What is a delta lake table in Azure Databricks?
Delta lake is an open-source data format that provides ACID transactions, data reliability, query performance, data caching and indexing, and many other benefits. Delta lake can be thought of as an extension of existing data lakes and can be configured per the data requirements. Azure Databricks has a delta engine as one of the core components that facilitates delta lake format for data engineering and performance. Delta lake format is used to create modern data lake or lakehouse architectures. It is also used to build a combined streaming and batch architecture popularly known as lambda architecture.
One of the unique advantages of data formats like delta lake or apache hudi is time travel. As data keeps changing, one may want to preserve the history of data. Typically to preserve history, methods like Slowly Changing Dimension or creating pools of archive table are being used. With large volumes of data, manually managing data versioning can become a challenge over time. Also hosting historical data as well as active data in the same repository can have an impact on the query performance.
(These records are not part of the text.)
Estimates, from a fitted model

ML-estimated bandgap [eV]:
RuI4 = 0.9
Mo1.6W0.4SeS3 = 1.8
MnNi2GeS4 = 1.3
MnZn2O3 = 3.0
KAl5S8 = 3.7
Ba3CuO4 = 1.8
Ni0.95Zn0.05O = 3.9
Lu6PtS2O17 = 3.3
SrV2Zn3H2O10 = 3.0
NdPrHfS5 = 1.5
Ba2GeTe6 = 0.69
TbPO3 = 5.5
VAgSe2 = 0.45
Cu1.6Ni0.4O = 2.3
Ca1.7YCu4Cd0.3O8 = 1.1
K3Ta2Cu0.97Ag0.03Se12 = 1.4
B3.2Sb0.8Te3 = 1.6
Cs2BaNb2Se11 = 1.5
Er8Sb2S15 = 2.0
K2MnH2Cl5O (Pnma) = 2.5
Sc2Fe0.96Co0.04Se4 = 1.2
La2Pt0.16Ti1.84O7 = 3.1
Al1.1Cu0.5Se2.5 = 1.4
K3CeBr6 = 3.2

At times, when there is a need to revert to an older version of data for different business or technical reasons, it would need a significant backup and restore operation. To add to the complexity, if one needs to view the older version of data or the chronological change in data over time, it is hard to facilitate the solution without a use-case specific setup with required additional times and resources. This feature is one of the many spectacular features in storage formats like delta lake where one can seamlessly execute time-travel queries that are facilitated by advanced data versioning provided by delta engine on delta lake format.
Creating Delta Lake tables
In this exercise, we would be using a sample CSV file as the source to create a delta format table in Azure Databricks. For this purpose, we first need an Azure account with the required privileges to create an Azure Databricks workspace. It is assumed that an Azure account is already in place.
Open the Azure portal, navigate to the Azure Databricks service dashboard, and click on the Create button to create a new instance. Provide the required details like subscription, resource group, pricing tier, workspace name and the region in which the instance will be created. Using the standard tier, we can proceed and create a new instance.
Once the Azure Databricks instance is created, launch the workspace which would open in a new window with the home page as shown below.
After having the workspace in place, we need to create a new table in Azure Databricks using an existing CSV file. We can use any CSV file with a few fields and at least one record in it. Click on the Create menu option and select the Table option, which would open the interface as shown below. Click on the Upload File option and upload the sample file here.
Once the file is uploaded one can explore it in the DBFS tab as shown below. Here we have uploaded the file, after we select it, we would get the option to create a new table using the UI or using a notebook.
To create the tables using either option, we need to have a cluster in place. Click on the Create menu option and select Cluster and it would open a new page as shown below. Provide the relevant cluster details and create a new cluster.
Once the cluster is created, follow the steps shown below to navigate to the uploaded file in DBFS and click on the button to create a new table using the notebook. You can change the value of infer_schema and first_row_is_header to “true” if required.
Execute the cell and it would look as shown below. In the next cell, we need to provide an appropriate temporary table name that will create a view in the data frame. Provide an appropriate name and execute this cell.
In the next step, we can execute the sample SQL query to ensure that the table can be queried, and the records are being returned. If the query execution is successful, we should be able to see the results as shown below.
In the next step, you would find a cell with the code as shown below. In this step, the last line of code would be commented. This line of code converts the table to parquet format. We need the table to be created in delta format.
Uncomment this line of code and instead of the keyword parquet, replace it with the keyword delta. This line of code uses the data view held in the data frame and saves it as a table in delta format. Execute this cell and the result would look as shown below.
Once this delta table is created, we need to ensure that it’s appearing in the list of tables. Click on the Data menu option on the left-hand pane and you should be able to view the newly created table in the table list as shown below.
Click on this table name and it would open a new page where we can preview the data and preview the schema as shown below. It will also display any partitions on the table, the size of the data held in this table, and the history of changes and parameters for this table. For example, one would be able to find whether the table is a managed table by looking at the parameters that would be shown in the history tab of this table.
Click on the History tab to view more details as shown below. Here we would be able to find more table properties and metadata details like the option Parameters, the job or the notebook using which the table was created, the SQL command that was used to create the table, the cluster that was used to create the table, the table version, isolation level of the table, and many other properties some of which are shown below.
In this way, we can use different file formats that are hosted on the Azure Databricks instance and using either a notebook or directly using the UI, we can create tables in a variety of formats including the Azure Databricks Delta Lake format.
In this article, we understood the functionality of the Delta Lake format and its importance in the Azure Databricks platform. We created an Azure Databricks workspace instance first and then we created a cluster on this instance. We uploaded a sample CSV file and using the notebook option we created a table in delta format. We also explored the table metadata, properties and previewed the data held in this table.